### THE PROBLEM
Below is a listing from which only part is wanted; return exactly the lines from the one with "Simulated; not a measurement." up to and including the one with "8 published barriers".

### SOURCE MATERIAL
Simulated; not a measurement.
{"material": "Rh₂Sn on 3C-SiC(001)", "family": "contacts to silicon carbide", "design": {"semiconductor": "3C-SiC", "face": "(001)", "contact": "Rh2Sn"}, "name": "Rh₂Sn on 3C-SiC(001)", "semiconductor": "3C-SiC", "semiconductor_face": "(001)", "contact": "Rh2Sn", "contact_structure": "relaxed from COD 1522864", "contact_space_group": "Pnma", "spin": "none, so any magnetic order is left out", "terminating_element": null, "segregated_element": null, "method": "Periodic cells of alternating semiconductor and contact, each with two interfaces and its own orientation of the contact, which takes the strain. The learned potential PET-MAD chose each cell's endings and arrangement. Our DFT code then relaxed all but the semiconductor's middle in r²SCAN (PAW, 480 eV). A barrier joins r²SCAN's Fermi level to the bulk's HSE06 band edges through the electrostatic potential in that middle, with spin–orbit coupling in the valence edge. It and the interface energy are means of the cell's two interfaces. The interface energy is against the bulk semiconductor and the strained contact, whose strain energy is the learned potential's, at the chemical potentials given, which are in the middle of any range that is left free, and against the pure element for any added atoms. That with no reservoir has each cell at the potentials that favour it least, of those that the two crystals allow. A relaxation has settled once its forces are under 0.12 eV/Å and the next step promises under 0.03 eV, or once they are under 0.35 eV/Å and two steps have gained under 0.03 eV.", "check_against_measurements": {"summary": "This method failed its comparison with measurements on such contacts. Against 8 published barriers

...

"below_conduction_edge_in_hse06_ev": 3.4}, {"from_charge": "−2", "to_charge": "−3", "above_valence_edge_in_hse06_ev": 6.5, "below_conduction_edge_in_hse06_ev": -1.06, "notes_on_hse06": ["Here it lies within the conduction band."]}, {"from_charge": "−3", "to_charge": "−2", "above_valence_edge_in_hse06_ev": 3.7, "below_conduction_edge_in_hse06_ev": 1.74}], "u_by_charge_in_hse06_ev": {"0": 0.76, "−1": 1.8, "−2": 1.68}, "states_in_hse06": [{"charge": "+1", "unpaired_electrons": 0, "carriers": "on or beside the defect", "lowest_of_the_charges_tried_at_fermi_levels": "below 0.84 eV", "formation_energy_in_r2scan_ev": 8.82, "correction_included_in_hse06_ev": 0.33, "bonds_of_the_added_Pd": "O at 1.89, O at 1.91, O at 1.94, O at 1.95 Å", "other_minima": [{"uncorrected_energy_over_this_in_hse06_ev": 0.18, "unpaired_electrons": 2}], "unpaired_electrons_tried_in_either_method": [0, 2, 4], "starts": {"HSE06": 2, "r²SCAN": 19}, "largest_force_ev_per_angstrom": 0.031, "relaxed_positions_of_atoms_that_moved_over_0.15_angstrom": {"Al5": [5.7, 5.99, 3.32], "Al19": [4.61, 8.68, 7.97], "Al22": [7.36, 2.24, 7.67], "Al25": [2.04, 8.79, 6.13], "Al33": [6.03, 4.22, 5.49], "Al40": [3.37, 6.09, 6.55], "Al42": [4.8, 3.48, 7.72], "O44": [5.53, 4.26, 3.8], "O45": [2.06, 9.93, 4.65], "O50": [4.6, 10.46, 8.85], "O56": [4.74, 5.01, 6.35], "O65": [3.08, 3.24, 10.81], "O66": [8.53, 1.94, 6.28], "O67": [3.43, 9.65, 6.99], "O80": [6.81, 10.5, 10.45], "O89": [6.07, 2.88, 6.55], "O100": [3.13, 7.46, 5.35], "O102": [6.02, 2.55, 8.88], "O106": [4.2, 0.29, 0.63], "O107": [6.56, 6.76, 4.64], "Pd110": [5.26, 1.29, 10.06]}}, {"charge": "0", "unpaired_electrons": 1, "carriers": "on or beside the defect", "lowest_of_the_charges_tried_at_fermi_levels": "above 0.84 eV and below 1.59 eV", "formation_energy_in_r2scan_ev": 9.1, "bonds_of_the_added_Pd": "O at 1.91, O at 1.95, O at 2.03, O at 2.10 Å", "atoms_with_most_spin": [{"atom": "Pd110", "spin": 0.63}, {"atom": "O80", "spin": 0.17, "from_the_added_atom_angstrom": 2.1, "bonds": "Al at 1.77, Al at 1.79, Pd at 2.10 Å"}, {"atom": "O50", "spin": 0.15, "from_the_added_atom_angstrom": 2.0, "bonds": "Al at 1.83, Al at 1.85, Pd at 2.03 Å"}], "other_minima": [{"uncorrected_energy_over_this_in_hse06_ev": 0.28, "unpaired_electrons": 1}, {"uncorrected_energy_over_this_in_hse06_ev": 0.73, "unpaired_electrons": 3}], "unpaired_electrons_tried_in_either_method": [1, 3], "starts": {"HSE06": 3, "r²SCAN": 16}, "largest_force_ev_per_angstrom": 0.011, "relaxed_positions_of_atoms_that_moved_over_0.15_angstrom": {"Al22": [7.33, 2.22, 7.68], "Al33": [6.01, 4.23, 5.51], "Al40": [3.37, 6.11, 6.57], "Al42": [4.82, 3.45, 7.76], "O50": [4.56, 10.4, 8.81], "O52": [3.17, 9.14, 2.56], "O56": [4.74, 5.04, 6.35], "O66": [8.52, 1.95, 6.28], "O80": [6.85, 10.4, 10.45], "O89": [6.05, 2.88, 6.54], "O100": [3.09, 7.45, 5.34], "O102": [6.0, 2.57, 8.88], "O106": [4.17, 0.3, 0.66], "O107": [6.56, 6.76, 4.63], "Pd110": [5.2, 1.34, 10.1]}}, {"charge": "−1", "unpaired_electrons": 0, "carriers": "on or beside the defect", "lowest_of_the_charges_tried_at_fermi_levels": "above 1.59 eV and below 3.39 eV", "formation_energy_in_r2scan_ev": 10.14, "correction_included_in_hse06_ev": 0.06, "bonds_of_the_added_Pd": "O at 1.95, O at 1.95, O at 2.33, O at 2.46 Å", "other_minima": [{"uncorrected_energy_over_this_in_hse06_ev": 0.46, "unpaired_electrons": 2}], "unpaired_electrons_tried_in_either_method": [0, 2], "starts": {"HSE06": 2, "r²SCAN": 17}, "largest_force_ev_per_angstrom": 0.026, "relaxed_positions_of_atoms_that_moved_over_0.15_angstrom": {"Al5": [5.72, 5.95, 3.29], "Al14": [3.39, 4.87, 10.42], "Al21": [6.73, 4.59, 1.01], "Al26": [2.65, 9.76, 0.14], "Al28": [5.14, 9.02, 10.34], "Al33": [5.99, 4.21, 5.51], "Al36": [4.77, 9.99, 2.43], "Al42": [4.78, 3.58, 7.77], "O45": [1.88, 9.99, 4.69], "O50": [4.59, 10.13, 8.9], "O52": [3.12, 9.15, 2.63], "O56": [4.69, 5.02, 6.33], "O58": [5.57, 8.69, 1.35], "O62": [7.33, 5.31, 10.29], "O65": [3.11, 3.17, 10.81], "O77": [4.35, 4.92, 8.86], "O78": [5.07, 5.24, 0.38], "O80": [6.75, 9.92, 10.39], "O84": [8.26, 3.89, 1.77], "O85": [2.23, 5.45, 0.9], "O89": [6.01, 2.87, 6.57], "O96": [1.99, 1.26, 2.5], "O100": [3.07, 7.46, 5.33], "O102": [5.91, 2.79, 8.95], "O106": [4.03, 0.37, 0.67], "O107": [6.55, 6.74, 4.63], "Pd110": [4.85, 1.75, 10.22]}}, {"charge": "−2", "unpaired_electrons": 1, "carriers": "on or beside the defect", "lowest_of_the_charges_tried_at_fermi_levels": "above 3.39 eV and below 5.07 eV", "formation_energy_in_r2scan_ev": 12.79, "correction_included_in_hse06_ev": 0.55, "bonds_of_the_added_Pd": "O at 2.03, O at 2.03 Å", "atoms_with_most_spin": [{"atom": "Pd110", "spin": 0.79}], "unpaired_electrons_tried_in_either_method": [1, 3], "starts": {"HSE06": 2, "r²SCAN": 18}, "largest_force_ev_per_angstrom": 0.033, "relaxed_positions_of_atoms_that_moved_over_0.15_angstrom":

### OUTPUT
Simulated; not a measurement.
{"material": "Rh₂Sn on 3C-SiC(001)", "family": "contacts to silicon carbide", "design": {"semiconductor": "3C-SiC", "face": "(001)", "contact": "Rh2Sn"}, "name": "Rh₂Sn on 3C-SiC(001)", "semiconductor": "3C-SiC", "semiconductor_face": "(001)", "contact": "Rh2Sn", "contact_structure": "relaxed from COD 1522864", "contact_space_group": "Pnma", "spin": "none, so any magnetic order is left out", "terminating_element": null, "segregated_element": null, "method": "Periodic cells of alternating semiconductor and contact, each with two interfaces and its own orientation of the contact, which takes the strain. The learned potential PET-MAD chose each cell's endings and arrangement. Our DFT code then relaxed all but the semiconductor's middle in r²SCAN (PAW, 480 eV). A barrier joins r²SCAN's Fermi level to the bulk's HSE06 band edges through the electrostatic potential in that middle, with spin–orbit coupling in the valence edge. It and the interface energy are means of the cell's two interfaces. The interface energy is against the bulk semiconductor and the strained contact, whose strain energy is the learned potential's, at the chemical potentials given, which are in the middle of any range that is left free, and against the pure element for any added atoms. That with no reservoir has each cell at the potentials that favour it least, of those that the two crystals allow. A relaxation has settled once its forces are under 0.12 eV/Å and the next step promises under 0.03 eV, or once they are under 0.35 eV/Å and two steps have gained under 0.03 eV.", "check_against_measurements": {"summary": "This method failed its comparison with measurements on such contacts. Against 8 published barriers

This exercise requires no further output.